Filipino, Russian sailors seized off Nigeria coast in ‘good health’—MEND
LAGOS—Three sailors abducted when their cargo ship was attacked by pirates off the Nigerian coast this week are “in good health”, an armed militant group said Friday.
The Movement for the Emancipation of the Niger Delta (MEND) said in a statement that the kidnappers had offered to hand over the hostages to the group and that it was likely to take them in.
It identified the three captured as the ship’s captain and its chief engineer, both Russians, and a Filipino crew member.
The group also claimed it was behind the killing of four on-duty marine police in the oil-producing waters of the Niger Delta on Thursday.
Pirates opened fire on the Dutch-owned cargo ship off the Nigerian coast Tuesday, in just one of a series of incidents indicating heightened piracy in the Gulf of Guinea.
The International Maritime Bureau (IMB) said the assault targeted a Dutch-owned, Curacao-flagged refrigerated cargo ship that was anchored near the coast.
“The kidnappers have offered to hand these sailors — who are all in good health — over to one of our camps in Rivers State,” said MEND.

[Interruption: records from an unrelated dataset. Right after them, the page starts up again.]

First-principles data

Mg4CdS5 (I-4m2) by r2SCAN (remark: without LO-TO splitting) => ω<sub>max</sub>(Γ) 409 cm-1
monoclinic FeAsO<sub>4</sub> by r2SCAN+U (remark: without LO-TO splitting) => ω<sub>max</sub>(Γ) 956 cm-1
Ca2SnO4 (Pbam) by r2SCAN (remark: without LO-TO splitting) => ω<sub>max</sub>(Γ) 623 cm-1
hexagonal Dy(OH)<sub>3</sub> by r2SCANh (remark: without LO-TO splitting) => ω<sub>max</sub>(Γ) 3852 cm-1 [experiment: highest zone-centre phonon 3600 cm⁻¹ (powder, Raman)]
Cd<sub>3</sub>BeSe<sub>4</sub> (I-42m) by r2SCAN (remark: without LO-TO splitting) => ω<sub>max</sub>(Γ) 442 cm-1
Pb<sub>3</sub>SnTe<sub>4</sub> (P4/mmm) by r2SCAN+rVV10 (remark: without LO-TO splitting) => ω<sub>max</sub>(Γ) 110 cm-1 [experiment: Sn0.25Pb0.75Te (alloy, Fm-3m): highest zone-centre phonon 35.7 cm⁻¹ (film, 300 K, infrared reflectivity)]
Mg<sub>3</sub>Si<sub>9</sub>B<sub>36</sub>C (R3m) by r2SCAN (remark: without LO-TO splitting) => ω<sub>max</sub>(Γ) 1092 cm-1
perovskite BaSnO<sub>3</sub> by r2SCANh (remark: without LO-TO splitting) => ω<sub>max</sub>(Γ) 628 cm-1 [experiment: highest zone-centre phonon 723 cm⁻¹ (cubic perovskite, single crystal, LO3 mode, flux-grown, far-IR spectroscopy)]
LaGeBO5 (P31) by r2SCAN (remark: without LO-TO splitting) => ω<sub>max</sub>(Γ) 1100 cm-1
forsterite (Mg2SiO4) (Pnma) by HSE06 (remark: without LO-TO splitting) => ω<sub>max</sub>(Γ) 990 cm-1 [experiment: highest zone-centre phonon 987 cm⁻¹ (single crystal, infrared reflectivity)]
gamma-Bi<sub>2</sub>WO<sub>6</sub> by PBEsol (remark: without LO-TO splitting) => ω<sub>max</sub>(Γ) 963 cm-1 [experiment: highest zone-centre phonon 816 cm⁻¹ (orthorhombic Aurivillius, powder, 300 K, Raman)]
Mn<sub>3</sub>WO<sub>6</sub> (R-3) by r2SCAN+U (remark: without LO-TO splitting) => ω<sub>max</sub>(Γ) 806 cm-1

Computed values

Formula  Symmetry  Theory  Remark  Theoretical VBM–CBM gap [eV]  measured
Cs₃In₆Cl  Pm-3m, No. 221  HSE06  -  0.00  -
Sr₃Mg₂Cu₂P₄  P-3m1, No. 164  HSE06  -  0.98  -
ErS2  Pnma  HSE06  4f levels left out  0.00  -
bismuth selenoiodide  Pnma, No. 62  HSE06  -  2.18  band gap = 1.29 eV (powder, diffuse reflectance)
Cs₂KTlBr₆  Fm-3m, No. 225  HSE06  -  2.60  -
TlMnFeSe₃  C222₁, No. 20  r2SCAN  -  0.69  -
K2Pt2Bi  Immm  r2SCAN  -  0.00  -
defect chalcopyrite mercury thiogallate  -  r2SCAN  -  2.05  band gap = 2.84 eV (defect chalcopyrite, 298 K)
Li₅PS  P6₃/mmc, No. 194  r2SCAN+rVV10  -  2.11  -
FeTiO3  Cmcm  r2SCAN+U  -  1.22  -
Ag2BeSiO4  I-4  r2SCAN  -  1.48  -
Ca2GaTaO6  R-3  HSE06  -  6.16  -
Cu₂AlS₂Cl  I-4m2, No. 119  r2SCAN+rVV10  -  1.58  -
Cs₂RbCl₃  P-3m1, No. 164  DD-r2SCANH with spin-orbit coupling  -  8.51  -
Sr₂AlAsO₆  Fm-3m, No. 225  TASK  -  3.04  -
Ra₂ZnBi₂  Ibam, No. 72  HSE06  -  0.78  -
PbAc2MnO6  P21/c  HSE06  -  1.95  -
CsNdS₂  P6₃/mmc, No. 194  HSE06  4f levels left out  3.00  -
Rb₂MnSe₂  Ibam, No. 72  HSE06  -  3.13  -
KLiUF₈  I-4, No. 82  r2SCAN+U  -  3.11  -
Y₅Pd₂Bi  I4/mcm, No. 140  r2SCAN  -  0.00  -
NaRuWO₆  P2₁, No. 4  r2SCAN+U  -  0.26  -
Gd2W3O12  C2/c  r2SCAN+U  -  4.25  -
RbTlTe  P21/m  HSE06  -  1.61  -
TiVB3  Cmcm  r2SCAN  -  0.00  -
ZnMn₆O₇  R-3, No. 148  r2SCAN+U  -  1.82  -
RbInS₂  I4/mcm, No. 140  r2SCAN  -  2.69  -
gadolinium oxyfluoride  I4/m, No. 87  r2SCAN  -  5.00  -
Li₁₀N₃Br  P-6m2, No. 187  HSE06  -  2.48  -
Ca2PbCl6  P-62m  DD-RSH-CAM with spin-orbit coupling  -  5.28  -
AgBiS2  Pnma  HSE06  -  1.77  AgBiS2 (alloy, Fm-3m): band gap = 0.79 eV (photothermal deflection spectroscopy)
CaAg₂ZrF₈  I-4, No. 82  r2SCAN  -  2.85  -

Computed values

- ZrGeO₄ (zirconium germanate) in Cmmm, -1.5% equibiaxial strain in (001): WC volume 11 Å³ per atom; vs measured: unstrained ZrGeO4 (I41/a): volume 10.41 Å³/atom (diffraction)
- TiRu5 in P-62m: MS0 density of states within about 0.2 eV of the Fermi level 1.187 states/eV per atom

Calculated properties

We ran PBE0-D3(BJ) on gaseous In(tfac)3 (tfac: trifluoroacetylacetonato) and found that its shortest In–O bond distance between the central atom and a ligand is 2.134 Å, its max. In-O bond length (central atom to ligand) is 2.137 Å, its IAO atomic charge at the In center is 1.38 e and its net Bader charge on the In center is 2.10 e.
We ran PBE0-D3(BJ) on gaseous In(thd)3 (thd: 2,2,6,6-tetramethyl-3,5-heptanedionato) and found that its shortest In–O bond distance between the central atom and a ligand is 2.123 Å, its max. In-O bond length (central atom to ligand) is 2.144 Å, its IAO atomic charge at the In center is 1.35 e and its net Bader charge on the In center is 2.09 e.
When gaseous In(OEt)3⁻ (doublet, anion of: triethoxoindium) is calculated with ωB97X-D3(BJ), the distance from the In centre to the nearest ligand O atom is 2.070 Å, the longest In(center)–O(ligand) distance is 2.082 Å, the smallest angle between two In–O bonds at the same In atom is 101 ° and the largest ∠O–In–O is 107 °.
When gaseous InO(OH)⁻ (doublet, anion of: hydroxooxoindium) is calculated with ωB97X-D3(BJ), the distance from the In centre to the nearest ligand O atom is 1.966 Å, the longest In(center)–O(ligand) distance is 2.103 Å and the O–In–O interatomic angle is 114 °.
* Co segregant at the Al-terminated Cu(111)/α-Al2O3(0001) coincidence interface, most stable site, solute coverage 1 atom per 0.72 nm², 13:4 coincidence cell, 13.9° rotation, Al2O3 strained -4.2% and -4.2%: r²SCAN (remark: an idealized interface, with no sites tried inside the Al2O3) shortest Co–O interatomic distance involving the solute 2.00 Å, shortest Co–Cu interatomic distance involving the solute 2.28 Å, shortest Co–Al interatomic distance involving the solute 2.63 Å, Q_Bader(Co solute) 0.54 e, Hirshfeld-partitioned magnetic moment of solute Co 1.84 Bohr magnetons, Voronoi atomic volume of segregated Co 11.6 Å^3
Computed values

r2SCAN run on rhombohedral MnPbTl2O6 (R3) finished: VB1–VB2 splitting in the spin channel of the VBM = 0.11 eV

MEND, which has been fighting for a fairer distribution of oil revenue in Nigeria, said it was considering receiving the captives because “these men were not captured from a vessel related to the Nigerian oil industry”.
Recent pirate attacks have targeted vessels carrying petroleum products. Pirates hijack and direct tankers to other ships, where the fuel is siphoned out and then taken for sale on the black market elsewhere.
The group warned it would use heavy artillery on petroleum carriers whose captains try to resist attacks.
“We will launch rockets at the bridge and other parts of the superstructure of such uncooperative vessels, and ensure such vessels are set alight, when we eventually board,” it said.
The IMB has warned ships to steer clear of the Gulf of Guinea, an emerging new piracy “hotspot”.
Since January 1, the IMB has recorded eight attacks in Nigeria’s waters and one off the coast of its neighbor Benin.
Nigeria, Africa’s largest oil producer, and Benin last year launched joint sea patrols with the backing of France.
MEND said it killed the four marine policemen who were patrolling the waters of President Goodluck Jonathan’s home state in the Niger Delta region. It did not state the motive for the killing.
For several years a MEND-led violent campaign against the oil industry in the southern delta region wreaked havoc with Nigeria’s crude output.
A 2009 government amnesty offer for the militants greatly reduced the attacks after more than 25,000 ex-fighters laid down their arms in exchange of payouts and vocational training.
Most of MEND’s commanders and their fighters took up the amnesty offer, but MEND spokesman Jomo Gbomo said the group was never part of the deal.